## [ASSIGNED TASK]
According to the forum thread on the GSoC 2020 project about NIX support in GIN, which two tools does the GIN platform use for versioning and sharing scientific data?

## [EXERCISE TEXT]
- Opening Delimiter -

GSoC 2020 project idea 11: Extended support for NIX file format in GIN

The G-Node Data Infrastructure (GIN) services[1] provide a platform for management and sharing of data in neuroscience. Inspired by GitHub, the platform uses git and git-annex for versioning and sharing of scientific data, offering the power of a web-based repository management service combined with distributed version control. It addresses the range of research data workflows from data processing and analysis on the local workstation to remote collaboration and data publication. GIN also provides indexing services for convenient searching of data and metadata, including information in well-defined formats like the odML[2] metadata format and the NIX[3] format for scientific data.

In this project we want to enhance the GIN data management services by making use of specific features of the NIX format, such as the comprehensive organization of metadata and the representation of relationships between the data. This would materialize as a set of features on the GIN web frontend for extended search, visualization and exploration of data stored on GIN.

Outcomes of this project would be the ability to search for and extract structural properties and metadata from files and to present and visualize the results.

A successful applicant will have some experience with Python and Go as well as git and will be interested in working with ElasticSearch and JavaScript based data visualization.

Mentors: G-Node & NIX Core Team (Achilleas Koutsou, @achilleas-k; Jan Grewe, @jgrewe; Michael Sonntag, @mpsonntag)

[1] https://gin.g-node.org
[2] https://github.com/G-Node/python-odml
[3] https://github.com/G-Node/nix

Hi @achilleas @jgrewe @mpsonntag, I am Mohini Tripathi, pursuing under graduation in Computer Science from IET Bundelkhand University. I’ve prior experience with Python, Go, Javascript and Git, furthermore I am familiarizing myself with ElasticSearch and GIN. I would like to contribute to this project or solve any warm-up task if required. I am looking forward to your guidance on this project.

- Closing Delimiter -

## [DATA SHOWN]

- Opening Delimiter -

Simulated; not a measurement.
{"formula": "Pd14Te", "space_group": "P-1", "property": "relaxed structure and formation energy", "method": {"name": "r²SCAN", "program": "dft", "known_error": "On alloys and other crystals with few anions or none in our tests, it missed measured formation enthalpies by 0.05 eV per atom and volumes by 1.5% on average. Its competing phases and elements may have used any of our builds. Put on one zero, their energies agreed within 0.13 meV per atom in nine of ten, but about one magnetic run in fifty ended in another state."}, "notes": ["The values with spin–orbit coupling rest on a further run, with no atom moved and the spins started along c. All the others leave it out.", "The hull is built from a list of measured and predicted phases of these elements, in the same method. Most of those were relaxed by a learned potential and then loosely by DFT, which in a few left the potential's cell as it was.", "In our tests the cohesive energies of 22 transition metals missed by 0.4 eV per atom on average, and a compound carries its elements' errors in proportion.", "The states at the Fermi level are averaged over about 0.1 eV.", "A label such as Pd1 counts that element's sites, in the structure's order.", "The formation energy is relative to fcc Pd (ferromagnetic in r²SCAN, unlike the real metal; the moments lower that metal by about 10 meV per Pd atom) and trigonal Te.", "Our list of phases has no other structure of this formula, so none was compared."], "caution": "Some of these results are doubtful; see the notes after them.", "structure": {"cell": {"a": 4.822, "b": 7.444, "c": 13.04, "alpha": 81.13, "beta": 90.12, "gamma": 90.8}, "sites": [["Pd", "2i", 0.0829, -0.08, 0.4146], ["Pd", "2i", 0.0755, 0.116, 0.2128], ["Pd", "2i", 0.0825, 0.316, 0.0169], ["Pd", "2i", 0.093, 0.5148, 0.8214], ["Pd", "2i", 0.1017, 0.7134, 0.6225], ["Pd", "2i", 0.2424, 0.5599, 0.4461], ["Pd", "2i", 0.2405, 0.7525, 0.2444], ["Pd", "2i", 0.2471, 0.95, 0.0488], ["Pd", "2i", 0.2577, 0.1492, 0.8533], ["Pd", "2i", 0.2555, 0.3463, 0.6561], ["Pd", "2i", 0.4037, 0.3866, 0.2766], ["Pd", "2i", 0.412, 0.5834, 0.0808], ["Pd", "2i", 0.4215, 0.7846, 0.8849], ["Pd", "2i", 0.4257, 0.9842, 0.6863], ["Te", "2i", 0.384, 0.2182, 0.4767]], "relaxed_in": "r²SCAN", "before_relaxation": {"source": "a calculated one from the Open Quantum Materials Database", "space_group": "P-1", "cell": {"a": 4.79, "b": 7.313, "c": 13.701, "alpha": 88.17, "beta": 86.54, "gamma": 89.05}, "sites": [["Pd", "2i", 0.0378, 0.0134, 0.402], ["Pd", "2i", 0.0591, 0.166, 0.2064], ["Pd", "2i", 0.0828, 0.3203, 0.0162], ["Pd", "2i", 0.1059, 0.4707, 0.8259], ["Pd", "2i", 0.131, 0.6237, 0.6373], ["Pd", "2i", 0.1996, 0.6504, 0.4368], ["Pd", "2i", 0.2189, 0.8088, 0.2407], ["Pd", "2i", 0.2432, 0.9616, 0.0477], ["Pd", "2i", 0.2712, 0.1148, 0.8548], ["Pd", "2i", 0.2907, 0.2623, 0.6591], ["Pd", "2i", 0.3851, 0.4528, 0.2689], ["Pd", "2i", 0.4054, 0.6037, 0.0793], ["Pd", "2i", 0.4291, 0.7563, 0.8884], ["Pd", "2i", 0.4521, 0.9106, 0.6945], ["Te", "2i", 0.3404, 0.2839, 0.4591]]}}, "values": {"formation_energy_eV_per_atom": -0.068, "energy_above_hull_meV_per_atom": 15, "cohesive_energy_eV_per_atom": 4.05, "band_gap_eV": 0.0, "states_at_fermi_level_per_eV_per_atom": 1.15, "unenhanced_sommerfeld_coefficient_mJ_per_K2_per_mol_of_atoms": 2.72, "density_g_per_cm3": 11.62, "volume_Å3_per_atom": 15.41, "magnetic_order": "ferromagnetic", "kind_of_order_is_decided_in_this_method": false, "net_moment_μB_per_formula_unit": 3.27, "formation_energy_with_spin_orbit_eV_per_atom": -0.066, "band_gap_with_spin_orbit_eV": 0.0, "states_at_fermi_level_with_spin_orbit_per_eV_per_atom": 1.18, "dimensions_of_bonding": 3, "is_polar": false, "nearest_neighbours_Å": {"Pd–Te": 2.61, "Pd–Pd": 2.74}, "neighbours": {"Pd1": "9 Pd at 2.74 to 2.91 Å and 3 Te (1 at 2.76, 1 at 2.86 and 1 at 3.05 Å)", "Pd2, Pd3, Pd4, Pd7, Pd8, Pd9, Pd12 and Pd13": "12 Pd at 2.74 to 2.85 Å [cuboctahedron]", "Pd5 and Pd6": "2 Te at 2.61 to 2.80 Å and 10 Pd at 2.76 to 2.95 Å", "Pd10 and Pd11": "1 Te at 2.72 to 2.74 Å and 11 Pd at 2.74 to 2.95 Å", "Pd14": "10 Pd at 2.74 to 2.86 Å and 2 Te at 2.94 and 3.01 Å", "Te": "11 Pd at 2.61 to 3.05 Å"}, "lowest_mixture_of_other_formulas": [{"formula": "Pd", "share_of_atoms": 0.6}, {"formula": "Pd5Te", "space_group": "C2/m", "share_of_atoms": 0.4, "formation_energy_eV_per_atom": -0.208, "structure_is_by_analogy": true}], "energy_above_that_mixture_meV_per_atom": 15}, "notes_on_the_results": {"notes": ["DFT reaches this structure both by itself and after a learned potential has taken the relaxation's first steps. No distortion of lower symmetry was looked for, except any that an order of spins or orbitals brings, so the crystal may be unstable against one.", "The crystal's relaxation moved far from the starting structure.", "Through their 1 to 3 Te, Pd1, Pd5, Pd6, Pd10, Pd11 and Pd14 each share edges with 0 to 5 Pd, and corners with 10 to 20 Pd (Pd–Te–Pd 57 to 171°).", "The magnetic order is undecided, since the lowest states are too close to rank with confidence. DFT often gives a metal weak moments that the real one lacks, so this one's may not be real."]}, "run_times": {"relaxation_and_ground_state": ["The learned potential PET-MAD, first guess at the structure, which DFT may not use (30 atoms): 18 s on 4 vCPUs (Intel Xeon).", "r²SCAN single point, 22 runs (30 atoms, spin-polarised): from 72 s (24 k-points) to 15 min (72 k-points, light settings) on 4 vCPUs, summing to 92 min.", "r²SCAN single point, 7 runs (light settings): from 3 s (30 atoms, 80 k-points) to 8 s (60 atoms, 40 k-points, spin-polarised) on one H100 GPU, summing to 41 s.", "r²SCAN single point, 19 runs (spin-polarised): from 36 s (30 atoms, 80 k-points, light settings) to 3.8 min (60 atoms, 40 k-points, light settings) on 16 vCPUs, summing to 35 min.", "r²SCAN relaxation, 2 runs (30 atoms, spin-polarised): 6 s (30 k-points, 7 steps) and 8 s (96 k-points, 5 steps) on one H100 GPU.", "r²SCAN relaxation (30 atoms, 30 k-points, spin-polarised, 2 steps): 26 s on 16 vCPUs (AMD EPYC).", "r²SCAN single point, 12 runs (spin-polarised, light settings): from 7.5 min (60 atoms, 40 k-points) to 17 min (60 atoms, 48 k-points) on 16 vCPUs, summing to 2.2 h.", "r²SCAN single point, 4 runs (spin-polarised, light settings): from 42 s (30 atoms, 80 k-points) to 56 s (60 atoms, 48 k-points) on one H100 GPU, summing to 3.5 min.", "r²SCAN single point (30 atoms, 72 k-points, spin-polarised, light settings): 1.9 h on 4 vCPUs (Intel Xeon 6975P-C).", "r²SCAN single point with band energies, 2 runs (30 atoms, 200 k-points, bands at 128 k-points, spin-polarised): 4.1 to 4.2 min each on 16 vCPUs (AMD EPYC).", "r²SCAN single point with density of states (30 atoms, 48 k-points, 384-point k-mesh for the density of states, spin-polarised): 7 s on one H100 GPU.", "r²SCAN+SOC single point with density of states (30 atoms, 48 k-points, 384-point k-mesh for the density of states): 7.7 min on 16 vCPUs (AMD EPYC).", "Together these used 62 vCPU-hours and 4.5 min of an H100."]}}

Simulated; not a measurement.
{"formula": "Ba3Pd2Ge4", "space_group": "C2/m", "property": "relaxed structure and formation energy", "method": {"name": "r²SCAN", "program": "dft", "known_error": "On alloys and other crystals with few anions or none in our tests, it missed measured formation enthalpies by 0.05 eV per atom and volumes by 1.5% on average. Its competing phases and elements may have used any of our builds. Put on one zero, their energies agreed within 0.13 meV per atom in nine of ten, but about one magnetic run in fifty ended in another state."}, "notes": ["A learned potential took the relaxation's first steps, and DFT finished it. No distortion of lower symmetry was looked for, except any that an order of spins or orbitals brings, so the crystal may be unstable against one.", "The hull is built from a list of measured and predicted phases of these elements, in the same method. Most of those were relaxed by a learned potential and then loosely by DFT, which in a few left the potential's cell as it was.", "In our tests the cohesive energies of 22 transition metals missed by 0.4 eV per atom on average, and a compound carries its elements' errors in proportion.", "The states at the Fermi level are averaged over about 0.1 eV.", "A label such as Ba1 counts that element's sites, in the structure's order.", "The formation energy is relative to bcc Ba, fcc Pd (ferromagnetic in r²SCAN, unlike the real metal; the moments lower that metal by about 10 meV per Pd atom) and diamond Ge.", "Our list of phases has no other structure of this formula, so none was compared."], "values": {"formation_energy_eV_per_atom": -0.725, "energy_above_hull_meV_per_atom": 40, "cohesive_energy_eV_per_atom": 4.04, "band_gap_eV": 0.0, "states_at_fermi_level_per_eV_per_atom": 0.41, "unenhanced_sommerfeld_coefficient_mJ_per_K2_per_mol_of_atoms": 0.96, "density_g_per_cm3": 6.21, "volume_Å3_per_atom": 27.17, "magnetic_order": "none", "dimensions_of_bonding": 3, "is_polar": false, "nearest_neighbours_Å": {"Pd–Ge": 2.48, "Ba–Ge": 3.43, "Ba–Pd": 3.48}, "neighbours": {"Ba1": "4 Pd at 3.48 Å, 8 Ge (4 at 3.53, 2 at 3.54 and 2 at 3.62 Å) and 2 Ba at 4.23 Å", "Ba2": "8 Ge at 3.43 to 3.68 Å, 4 Pd (2 at 3.51, 1 at 3.57 and 1 at 3.62 Å) and 4 Ba (2 at 4.23 and 2 at 4.30 Å)", "Pd": "3 Ge (2 at 2.48 and 1 at 2.54 Å) and 6 Ba at 3.48 to 3.62 Å", "Ge1": "2 Pd at 2.48 Å, 1 Ge at 2.52 Å and 6 Ba at 3.51 to 3.60 Å", "Ge2": "1 Pd at 2.54 Å, 2 Ge at 2.56 Å and 6 Ba at 3.43 to 3.68 Å"}, "lowest_mixture_of_other_formulas": [{"formula": "Ba2PdGe3", "space_group": "Fmmm", "share_of_atoms": 0.667, "formation_energy_eV_per_atom": -0.736, "structure_is_from": "Alexandria"}, {"formula": "BaPdGe", "space_group": "P2_13", "share_of_atoms": 0.333, "formation_energy_eV_per_atom": -0.822, "structure_is_by_analogy": true}], "energy_above_that_mixture_meV_per_atom": 40}, "structure": {"cell": {"a": 12.677, "b": 4.228, "c": 9.166, "beta": 95.3}, "sites": [["Ba", "2a", 0, 0, 0], ["Ba", "4i", 0.3277, 0, 0.336], ["Pd", "4i", 0.3936, 0, 0.7226], ["Ge", "4i", 0.0491, 0, 0.3865], ["Ge", "4i", 0.2772, 0, 0.9344]], "relaxed_in": "r²SCAN", "before_relaxation": {"source": "a calculated one from the Alexandria database", "space_group": "C2/m", "cell": {"a": 12.741, "b": 4.272, "c": 9.231, "beta": 95.79}, "sites": [["Ba", "2a", 0, 0, 0], ["Ba", "4i", 0.328, 0, 0.3362], ["Pd", "4i", 0.3932, 0, 0.7226], ["Ge", "4i", 0.0483, 0, 0.3853], ["Ge", "4i", 0.2761, 0, 0.933]]}}, "notes_on_the_results": {"notes": ["The relaxed crystal is itself among the listed phases, one from Alexandria.", "No moments survive from a start with parallel spins."]}, "run_times": {"relaxation_and_ground_state": ["The learned potential PET-MAD, first guess at the structure, which DFT may not use (9 atoms): 11 s on 4 vCPUs (AMD EPYC).", "r²SCAN single point, 2 runs (9 atoms): 16 s (48 k-points, spin-polarised) and 17 s (144 k-points, light settings) on 4 vCPUs (AMD EPYC).", "r²SCAN single point, 2 runs (9 atoms): 9 s (144 k-points, spin-polarised, light settings) and 10 s (384 k-points) on 16 vCPUs (AMD EPYC).", "r²SCAN relaxation (9 atoms, 162 k-points, 5 steps): 15 s on 16 vCPUs (AMD EPYC).", "r²SCAN single point with band energies (9 atoms, 200 k-points, bands at 277 k-points): 17 s on 16 vCPUs (AMD EPYC).", "Together these used 17 vCPU-minutes."]}}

- Closing Delimiter -

## [ANSWER TO THE EXERCISE]
git and git-annex